YG Felony Robbery Case Dismissed in Vegas After Civil Settlement

YG won dismissal of a felony robbery case in Las Vegas on Monday after paying a “nuisance settlement” to the man who claimed the rapper stole his chain during a confrontation at the Cosmopolitan Hotel and Casino in 2018, his lawyers confirm.

Prosecutors dumped the case just days before a trial on the robbery and grand larceny charges was set to begin on May 16, defense lawyer Gia Marina tells Rolling Stone. “The victim no longer wanted to pursue the case and didn’t want to travel, so the state dismissed it. He was an out-of-state victim,” she said.

Marina referred questions about the civil settlement to Joe Tacopina, the New York-based lawyer who also repped the rapper, 32, after he was arrested in Los Angeles County in 2020 — just days before he took the stage at the 2020 Grammys for a tribute to Nipsey Hussle — in connection with a different alleged robbery. Charges were never filed in that case.

Tacopina said the alleged victim in the Vegas case was “made whole” through an undisclosed civil settlement even though YG, whose real name is Keenon Jackson, is adamant he did not pocket the chain in the Cosmopolitan case.


“YG didn’t steal his chain,” Tacopina tells Rolling Stone. “This was a nuisance settlement. The man lost his neck chain during a scuffle. This was an out-of-court settlement that is confidential.”

The chain reportedly was valued at between $3,000 and $9,000, according to the Las Vegas Review-Journal. The newspaper previously reported that Jackson was with a group of about 12 people walking through the casino resort when the alleged victim, identified as a fan, asked for a photo but was blocked by the rapper’s entourage. The fan allegedly was besieged by the group after stating Jackson wasn’t “that big of a celebrity anyway,” an arrest warrant obtained by the newspaper said.

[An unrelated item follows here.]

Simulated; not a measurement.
{"formula": "Ag4Br5F2", "space_group": "C2/m", "property": "one free layer's structure and bands, and the energy to peel it off the crystal", "method": {"name": "r²SCAN+rVV10", "program": "dft", "known_error": "Layers with moments or a Hubbard U are all but untested against measurement, and in our tests of r²SCAN+rVV10 on others its exfoliation energies lay within the wide scatter of measurements for three crystals and 35% under the one measurement for a fourth, and of gapless layers only graphene has been compared, whose work function it put 0.3 eV too low."}, "notes": ["The layer's values leave out spin–orbit coupling.", "The free layer keeps the order of spins that it has within the crystal, though the crystal as a whole is antiferromagnetic, and no other was tried.", "Without a Hubbard U, r²SCAN can turn an insulating oxide or halide with moments into a metal, so the real layer may have a gap.", "The layer was relaxed with about 14 Å of vacuum between its images, keeping its symmetry, and wasn't tested for distortions or unstable vibrations. Its cell is converged to about 0.3% by its stress, with any steps made between relaxations in fixed cells.", "The space group and the ground state are the bulk crystal's, as are the sizes of the errors in the later notes, though their warnings about the method hold for the layer too.", "The remaining notes are on the crystal's structure and ground state.", "Without a U, r²SCAN+rVV10 can turn an insulating oxide or halide with moments into a metal.", "r²SCAN+rVV10 can give a metal moments that are too large, or that the real one lacks, and can choose the wrong order."], "caution": "Some of these results are doubtful; see the notes after them.", "values": {"exfoliation_energy_meV_per_Å2": 21.1, "exfoliation_energy_meV_per_atom": 47, "layer_band_gap_eV": 0.0, "layer_states_at_fermi_level_per_eV_per_atom": 0.41, "layer_work_function_eV": 6.23, "layer_magnetic_order": "ferrimagnetic", "layer_net_moment_μB_per_formula_unit": 0.36, "layer_thickness_between_outermost_nuclei_Å": 7.37, "layer_strain_when_freed_percent": -0.3, "layer_spacing_in_the_crystal_Å": 10.5, "shortest_contact_between_layers_Å": 3.28}, "structure": {"free_layer": {"layer_group_in_its_standard_setting": "c2/m11", "cell": {"a": 3.71, "b": 12.978, "gamma": 90.0}, "columns": ["element", "x", "y", "height_Å", "moment_within_its_sphere_μB"], "atoms": [["Ag", 0.0, 0.7461, -3.525, 0.22], ["Ag", 0.5, 0.2461, -3.525, -0.22], ["Ag", 0.0, 0.3615, -0.613, 0.09], ["Ag", 0.5, 0.8615, -0.613, 0.09], ["Ag", 0.0, 0.6385, 0.613, 0.09], ["Ag", 0.5, 0.1385, 0.613, 0.09], ["Ag", 0.0, 0.2539, 3.525, -0.22], ["Ag", 0.5, 0.7539, 3.525, 0.22], ["Br", 0.0, 0.1098, -3.683, -0.17], ["Br", 0.5, 0.6098, -3.683, 0.17], ["Br", 0.0, 0.3854, -3.646, -0.15], ["Br", 0.5, 0.8854, -3.646, 0.15], ["Br", 0.0, 0.0, 0.0, 0.09], ["Br", 0.5, 0.5, 0.0, 0.09], ["Br", 0.0, 0.6146, 3.646, 0.15], ["Br", 0.5, 0.1146, 3.646, -0.15], ["Br", 0.0, 0.8902, 3.683, 0.17], ["Br", 0.5, 0.3902, 3.683, -0.17], ["F", 0.0, 0.7672, -1.113, 0.03], ["F", 0.5, 0.2672, -1.113, 0.03], ["F", 0.0, 0.2328, 1.113, 0.03], ["F", 0.5, 0.7328, 1.113, 0.03]], "relaxed_in": "r²SCAN+rVV10"}, "bulk_crystal": {"cell": {"a": 13.011, "b": 3.721, "c": 10.584, "beta": 97.35}, "sites": [["Ag", "4i", 0.2082, 0, 0.661], ["Ag", "4i", 0.3669, 0, 0.0567], ["Br", "2a", 0, 0, 0], ["Br", "4i", 0.155, 0, 0.35], ["Br", "4i", 0.431, 0, 0.3342], ["F", "4i", 0.2224, 0, 0.8949]], "relaxed_in": "r²SCAN+rVV10", "starting_structure": "a calculated one from the Alexandria database"}}, "ground_state": {"method": "r²SCAN+rVV10", "program": "dft", "energy_above_hull_meV_per_atom": 8, "magnetic_order": "antiferromagnetic"}, "notes_on_the_results": {"notes": ["The cell given is the layer's magnetic one, with 2 times the area of its chemical cell.", "The shortest contact between the crystal's layers is Ag–Br, which may be partly a chemical bond, unlike those in the van der Waals crystals of our tests.", "The remaining notes are on the crystal's structure and ground state.", "The crystal's relaxation began in space group P-1 with 11 atoms in the primitive cell, and ended within 0.03 Å of the higher symmetry of space group C2/m."]}, "run_times": {"this_property": ["r²SCAN+rVV10 single point, 12 runs (22 atoms, spin-polarised): from 45 s (75 k-points, cell with vacuum) to 5.7 min (525 k-points) on 16 vCPUs, summing to 34 min.", "r²SCAN+rVV10 relaxation in a fixed cell, 4 runs (22 atoms, 75 k-points, spin-polarised, cell with vacuum): from 1.7 min to 4.1 min (both of those: 6 steps) on 16 vCPUs (Intel Xeon), summing to 12 min.", "r²SCAN+rVV10 single point with band energies (22 atoms, 75 k-points, bands at 87 k-points, spin-polarised, cell with vacuum): 1.8 min on 16 vCPUs (Intel Xeon).", "Together these used 13 vCPU-hours."]}}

The fan reportedly told police that Jackson personally ripped the chain off of his neck. Security footage reviewed by Las Vegas police also purportedly showed Jackson walking away from the man “with a a shiny object” in his hand, Metropolitan Police Department spokesman Jay Rivera told the Review-Journal.

Clark County District Attorney Steven Wolfson did not immediately respond to a request for comment on the Monday dismissal.